An example of a script in the shot.
The average person might not notice it or even care.
But if I can fix it, I can't live with leaving it in.

To give you a rough idea. The Library Scene we shot last week. It's got roughly 27 shots, 26 of those need to be touched up BEFORE I even start to add in the computer generated set or Librarian character. And then there's an entire computer generated chase scene that has to be storyboarded and created.

So you might be asking "Is this even worth it?" The answer is yes, obviously. The Monkey Rodeo: MALICE is hardly the next Oscar worthy movie, even on an Indie or B-Movie scale, but what I want is something that is just fun to watch because there's just so much to look at. Not a fan of overdone eye-candy movies, but there's a small niche that this fits into and I think it should fit in it's own small way.

Anyway, I mention the FX side of things because I know so many of you just sit and wait week after week wondering what absolutely tedious work I'm up to this week. And just for you, I have an extra special treat...well, not really extra or even special really, just an example of the post work going on so far.

Some examples:

Here we have the original shot.

And the more or less final version.

All I really did was make a single mask that removed the far left edge of the frame - removing the mirror around the door and the wall. And for when Malice enters I had to mask out the entire hallway in behind her - because I wanted it to be just black - not looking like a hotel hallway. That part was done through a process called rotosplining, I may have mentioned it before, not sure. In any case this process is used to create a mask where normally you might use a green screen but either don't have the budget or time or whatever - so you end up creating shapes (splines) and matching them up with the video nearly frame by frame at some points - I guess that's the roto part...I don't really know, so don't ask me, I just made that up perhaps.

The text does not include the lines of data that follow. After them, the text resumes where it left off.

Relaxed structures from a DFT study of these cases:
- bulk wurtzite AlN; stress-free
- bulk hcp Ru; stress-free
- a shorted capacitor of wurtzite AlN (0001) between Ru(0001) electrodes; 6 cation planes thick, hcp Ru strained to fit the film, abrupt single-domain model

They can include metastable forms, forms that only their symmetry keeps from distorting, and reference structures, such as a clean host or a free molecule. Many lattices were held, and may come from another functional. Learned potentials proposed many of the starting structures, and made any amorphous part.

A periodic stack of film and electrode (18 Al, 18 N and 24 Ru atoms), relaxed in r2SCAN+rVV10 with its third lattice vector free:
60
Lattice="0 5.3705 0 -4.651 2.6853 0 1.5183 -2.65 28.1633" pbc="T T T"
N 0.025 -0.035 1.882
N -1.521 2.654 1.881
N -3.063 5.33 1.882
Al -1.52 0.862 2.471
Al -3.072 3.544 2.471
Al 0.034 3.543 2.465
N -1.521 0.862 4.365
N -3.072 3.545 4.364
N 0.031 3.546 4.361
Al 0.03 -0.035 4.953
Al -1.52 2.652 4.953
Al -3.071 5.336 4.953
N 0.028 -0.034 6.847
N -1.522 2.652 6.847
N -3.074 5.337 6.848
Al -1.523 0.862 7.438
Al -3.073 3.546 7.438
Al 0.027 3.547 7.44
N -1.523 0.86 9.333
N -3.073 3.546 9.333
N 0.024 3.547 9.337
Al 0.029 -0.031 9.927
Al -1.525 2.647 9.929
Al -3.075 5.337 9.923
N 0.031 -0.029 11.826
N -1.527 2.643 11.829
N -3.079 5.339 11.817
Al 0.013 3.553 12.45
Al -1.527 0.84 12.457
Al -3.061 3.557 12.457
Ru -1.644 4.558 14.927
Ru 0.685 0.517 14.956
Ru -1.64 1.855 14.952
Ru 0.665 3.194 14.969
Ru -0.101 -0.844 17.037
Ru -2.399 0.519 17.031
Ru -0.091 1.857 17.045
Ru -2.434 3.21 17.04
Ru 0.679 0.508 19.152
Ru -1.643 1.864 19.15
Ru 0.698 3.197 19.154
Ru -1.642 4.539 19.151
Ru -0.091 -0.83 21.326
Ru -2.409 0.512 21.326
Ru -0.087 1.851 21.324
Ru -2.407 3.202 21.325
Ru 0.677 0.495 23.453
Ru -1.646 1.874 23.457
Ru 0.712 3.191 23.457
Ru -1.638 4.536 23.469
Ru -0.082 -0.96 25.508
Ru -2.285 0.562 25.514
Ru -0.085 1.866 25.471
Ru -2.526 3.255 25.522
N -1.564 0.881 27.575
N -3.085 3.572 27.603
N -0.007 3.592 27.569
Al -0.001 0.002 28.148
Al -1.548 2.679 28.145
Al -3.107 5.366 28.149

Without going too deeply into it, the process is partially automated. If you set the position of the splines at your first frame (usually 0) and then at say the 10th frame, you'll could get lucky and hopefully frames 1 through 9 will match up, since it moves the splines automatically from their positions at frames 0 to 10. And you would do this for an entire clip, at 30 frames a second it can get pretty tedious the longer the shot. I think you get the point.

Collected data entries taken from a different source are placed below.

Relaxed structures from a DFT study of these cases:
- tetrakis(dimethylamido)hafnium adsorbed on a full inhibitor layer of butyl(dimethylamino)dimethylsilane (bound by SiMe2(nBu)(NMe2) + H* → SiC6H15* + C2H7N; 2.1 per nm²) on amorphous SiO2 with 4.1 OH per nm²
- the reaction O-H* + Hf(NMe2)4 → O-Hf(NMe2)3* + HNMe2 (Hf(NMe2)4 = tetrakis(dimethylamido)hafnium) at a full inhibitor layer of butyl(dimethylamino)dimethylsilane (bound by SiMe2(nBu)(NMe2) + H* → SiC6H15* + C2H7N; 2.1 per nm²) on amorphous SiO2 with 4.1 OH per nm²
- the reaction O-[C6H15Si]* + Hf(NMe2)4 → O-Hf(NMe2)3* + [C6H15Si]NMe2 (Hf(NMe2)4 = tetrakis(dimethylamido)hafnium) at a full inhibitor layer of butyl(dimethylamino)dimethylsilane (bound by SiMe2(nBu)(NMe2) + H* → SiC6H15* + C2H7N; 2.1 per nm²) on amorphous SiO2 with 4.1 OH per nm²
- tetrakis(dimethylamido)hafnium adsorbed on a full inhibitor layer of butyl(dimethylamino)dimethylsilane (bound by SiMe2(nBu)(NMe2) + H* → SiC6H15* + C2H7N; 2.1 per nm²), less one molecule per cell, on amorphous SiO2 with 4.1 OH per nm²
- the reaction O-H* + Hf(NMe2)4 → O-Hf(NMe2)3* + HNMe2 (Hf(NMe2)4 = tetrakis(dimethylamido)hafnium) at a full inhibitor layer of butyl(dimethylamino)dimethylsilane (bound by SiMe2(nBu)(NMe2) + H* → SiC6H15* + C2H7N; 2.1 per nm²), less one molecule per cell, on amorphous SiO2 with 4.1 OH per nm²
- the reaction O-[C6H15Si]* + Hf(NMe2)4 → O-Hf(NMe2)3* + [C6H15Si]NMe2 (Hf(NMe2)4 = tetrakis(dimethylamido)hafnium) at a full inhibitor layer of butyl(dimethylamino)dimethylsilane (bound by SiMe2(nBu)(NMe2) + H* → SiC6H15* + C2H7N; 2.1 per nm²), less one molecule per cell, on amorphous SiO2 with 4.1 OH per nm²

They can include metastable forms and reference structures, such as a clean host or a free molecule. Learned potentials proposed many of the starting structures, and made any amorphous part.

A slab (C26H78HfN4O60Si32), relaxed in r2SCAN+rVV10 with the first 34 atoms held:
201
Lattice="12.0481 0 0 -0.1842 12.0409 0 0 0 32.5" pbc="T T F"
H 6.495 8.504 6
H 1.397 2.37 6.221
H 5.891 4.253 6.189
H 11.44 11.547 6.236
O 0.269 11.591 6.618
O 0.771 2.226 6.933
O 8.161 3.645 7.092
H 10.633 4.226 7.212
Si 6.606 3.958 7.436
Si 6.571 8.685 7.449
Si 0.771 0.764 7.654
O 7.192 10.182 7.744
H 2.94 4.14 7.884
Si 9.444 3.98 8.027
O 5.941 2.668 8.148
O 7.549 7.546 8.092
O 5.076 8.57 8.086
O 2.237 0.405 8.21
O 6.488 5.182 8.481
O 9.145 0.083 8.704
O 11.695 0.874 8.784
O 9.067 5.368 8.81
O 3.884 10.753 8.875
O 9.703 2.679 8.951
Si 7.654 6.183 8.968
Si 7.948 10.878 9.001
Si 3.326 0.06 9.347
Si 10.2 1.178 9.301
Si 4.285 9.267 9.312
O 8.806 9.659 9.647
O 2.968 8.441 9.835
O 6.863 11.426 10.101
O 5.329 9.28 10.562
O 2.308 11.819 10.685
Si 3.016 4.303 9.328
O 2.998 5.895 9.496
O 4.476 1.164 9.664
Si 5.374 2.515 9.685
O 4.381 3.745 9.991
O 1.782 3.606 10.114
O 7.323 6.45 10.526
Si 2.818 7.035 10.596
O 10.317 1.07 10.903
O 6.522 2.621 10.859
Si 9.17 9.482 11.222
O 1.361 6.818 11.293
O 11.712 3.241 11.521
O 10.637 10.058 11.479
Si 1.276 3.326 11.627
O 4.097 7.047 11.611
Si 7.075 11.501 11.702
O 9.056 3.161 11.829
O 9 7.972 11.754
Si 10.46 2.315 11.932
Si 4.954 8.408 11.916
Si 7.658 7.077 11.971
Si 1.99 0.326 12.111
O 7.952 0.851 12.079
Si 7.606 2.424 12.073
O 8.125 10.345 12.113
O 1.973 1.956 12.163
O 0.278 11.916 12.289
O 6.397 7.969 12.5
O 1.631 4.596 12.597
Si 11.435 10.662 12.743
O 5.796 11.355 12.673
Si 1.113 6.135 12.758
O 3.974 9.302 12.835
H 3.909 4.101 13.125
O 7.947 5.956 13.081
O 0.383 9.45 13.138
H 4.696 2.525 13.269
O 2.702 11.655 13.258
O 10.739 1.815 13.432
O 11.689 6.103 13.451
O 7.242 2.784 13.607
O 1.905 7.199 13.72
C 4.34 3.39 13.831
H 9.279 3.82 13.848
Si 3.357 10.325 13.93
O 10.416 11.237 13.887
H 7.821 10.194 14.112
Si 1.144 8.555 14.249
H 5.208 3.87 14.287
Si 5.924 11.335 14.329
H 2.491 2.456 14.444
Si 10.343 0.696 14.544
Si 8.532 5.747 14.583
O 9.336 4.34 14.656
H 5.658 8.277 14.751
O 7.119 10.335 14.76
O 6.23 0.777 14.886
O 8.806 1.006 14.913
C 3.338 2.982 14.893
H 2.466 4.923 14.919
O 9.654 6.891 14.916
O 2.284 9.519 14.851
O 4.531 10.78 14.92
Si 7.411 1.881 15.002
Si 11.247 6.639 14.959
H 4.627 6.858 15.028
O -0.029 8.054 15.232
C 5.208 7.647 15.514
H 3.805 2.271 15.584
C 2.813 4.187 15.652
O 7.383 5.814 15.701
O 11.279 0.846 15.84
H 1.889 11.513 15.929
H 0.909 3.287 16.14
H 4.526 8.271 16.096
H 3.64 4.684 16.171
O 11.673 5.692 16.183
H 2.537 7.059 16.272
H 8.263 8.677 16.298
O 7.246 2.671 16.357
H 2.052 1.135 16.45
H 10.306 10.192 16.536
C 1.687 3.878 16.64
Si 6.537 6.944 16.592
C 1.825 0.116 16.774
H 8.086 11.03 16.794
H -0.128 9.609 16.875
H 10.557 3.905 16.958
Si 12.039 0.04 17.093
H 9.598 2.449 17.059
H 8.244 4.419 17.121
C 7.731 8.252 17.148
C 2.039 6.899 17.227
C 11.175 10.341 17.179
Si 0.887 5.441 17.25
H 9.263 0.291 17.443
H 4.745 3.256 17.387
H 2.052 3.265 17.466
H 1.497 7.808 17.491
C 9.89 3.344 17.611
H 7.188 9.065 17.629
H 4.786 5.684 17.728
H 2.7 9.675 17.68
C 8.298 11.612 17.698
H 3.571 11.955 17.723
H 8.471 7.879 17.858
H 5.697 10.77 17.863
N 8.697 4.122 17.985
H 2.819 6.757 17.981
C 2.519 11.791 17.979
H 9.718 5.97 18.139
C 5.717 6.145 18.071
N 7.319 0.248 18.208
H 10.873 10.098 18.201
H 3.641 2.214 18.296
C 4.386 3.014 18.39
H 8.72 10.92 18.444
Hf 7.302 2.256 18.453
H 10.397 3.048 18.523
H 6.301 5.327 18.504
C 2.338 10.355 18.459
H 1.27 10.141 18.569
C 11.769 0.889 18.732
C 9.085 5.314 18.746
H 4.783 7.995 18.683
C 6.135 11.368 18.68
H 2.483 0.429 18.812
H 0.195 1.873 18.766
H 3.869 3.902 18.787
H 10.726 0.989 19.031
C 0.35 5.302 19.03
H 8.202 5.865 19.066
C 5.392 7.203 19.137
N 5.479 2.613 19.243
H 5.321 11.905 19.166
H 11.811 4.419 19.272
H 11.861 6.185 19.38
H 6.553 10.655 19.413
H 0.212 0.27 19.49
H 6.315 7.694 19.467
H 9.644 5.017 19.629
H 1.279 5.24 19.609
H 4.103 10.13 19.719
C 3.018 10.049 19.785
H 3.756 6.145 20.067
H 2.783 9.036 20.119
H 8.715 0.049 20.302
N 8.303 2.109 20.274
C 4.673 6.664 20.373
H 4.313 1.38 20.499
C 5.002 2.238 20.558
H 5.828 4.844 20.625
H 2.681 10.74 20.563
H 7.959 4.132 20.756
C 8.78 0.922 20.949
H 4.447 3.06 21.033
H 4.357 7.509 20.993
H 5.836 1.963 21.204
C 8.422 3.237 21.172
C 5.544 5.728 21.198
H 9.828 1.027 21.279
H 9.471 3.478 21.421
H 6.46 6.235 21.514
H 8.19 0.714 21.858
H 7.916 3.034 22.131
H 5.029 5.386 22.097

A slab (C24H71HfN3O60Si32), relaxed in r2SCAN+rVV10 with the first 34 atoms held:
191
Lattice="12.0481 0 0 -0.1842 12.0409 0 0 0 32.5" pbc="T T F"
H 6.495 8.504 6
H 1.397 2.37 6.221
H 5.891 4.253 6.189
H 11.44 11.547 6.236
O 0.269 11.591 6.618
O 0.771 2.226 6.933
O 8.161 3.645 7.092
H 10.633 4.226 7.212
Si 6.606 3.958 7.436
Si 6.571 8.685 7.449
Si 0.771 0.764 7.654
O 7.192 10.182 7.744
H 2.94 4.14 7.884
Si 9.444 3.98 8.027
O 5.941 2.668 8.148
O 7.549 7.546 8.092
O 5.076 8.57 8.086
O 2.237 0.405 8.21
O 6.488 5.182 8.481
O 9.145 0.083 8.704
O 11.695 0.874 8.784
O 9.067 5.368 8.81
O 3.884 10.753 8.875
O 9.703 2.679 8.951
Si 7.654 6.183 8.968
Si 7.948 10.878 9.001
Si 3.326 0.06 9.347
Si 10.2 1.178 9.301
Si 4.285 9.267 9.312
O 8.806 9.659 9.647
O 2.968 8.441 9.835
O 6.863 11.426 10.101
O 5.329 9.28 10.562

And this is a much easier shot to clean up, just a single mask that removes the unwanted visuals at the right edge.
Before.
And After.
These are fairly straightforward and simple clean up jobs - but when you have close to 200 or more throughout the entire movie it becomes slightly overwhelming by times. So I'm just taking it pretty much one scene at a time for now.

If these changes look a little subtle, that's the point. If I can give any advice to any filmmakers at my level - don't think about doing this kind of thing unless you've already set it up in advance to make these kind of changes. In other words, don't film during the day and think you can make it look like night (watch some episodes of Magnum PI to see what I mean). So knowing I would be removing those sections of the shots, I set them up accordingly knowing full well with a little effort it could be cleaned up.

Also, if you're looking at these and thinking the edges past the door might be a little too dark - that's fine, this is just a first pass and I haven't really decided if I'm going with the doorway sort of floating in an inky black space look or if there'll be some sort of visible (although still dark) wall back there.

Sorry for the tech laden post for those of you who just like the pretty pictures - I feel for you, I really do. In closing, it probably will be some time before you see too much new stuff other then this sort of thing - so you've been warned, no complaining.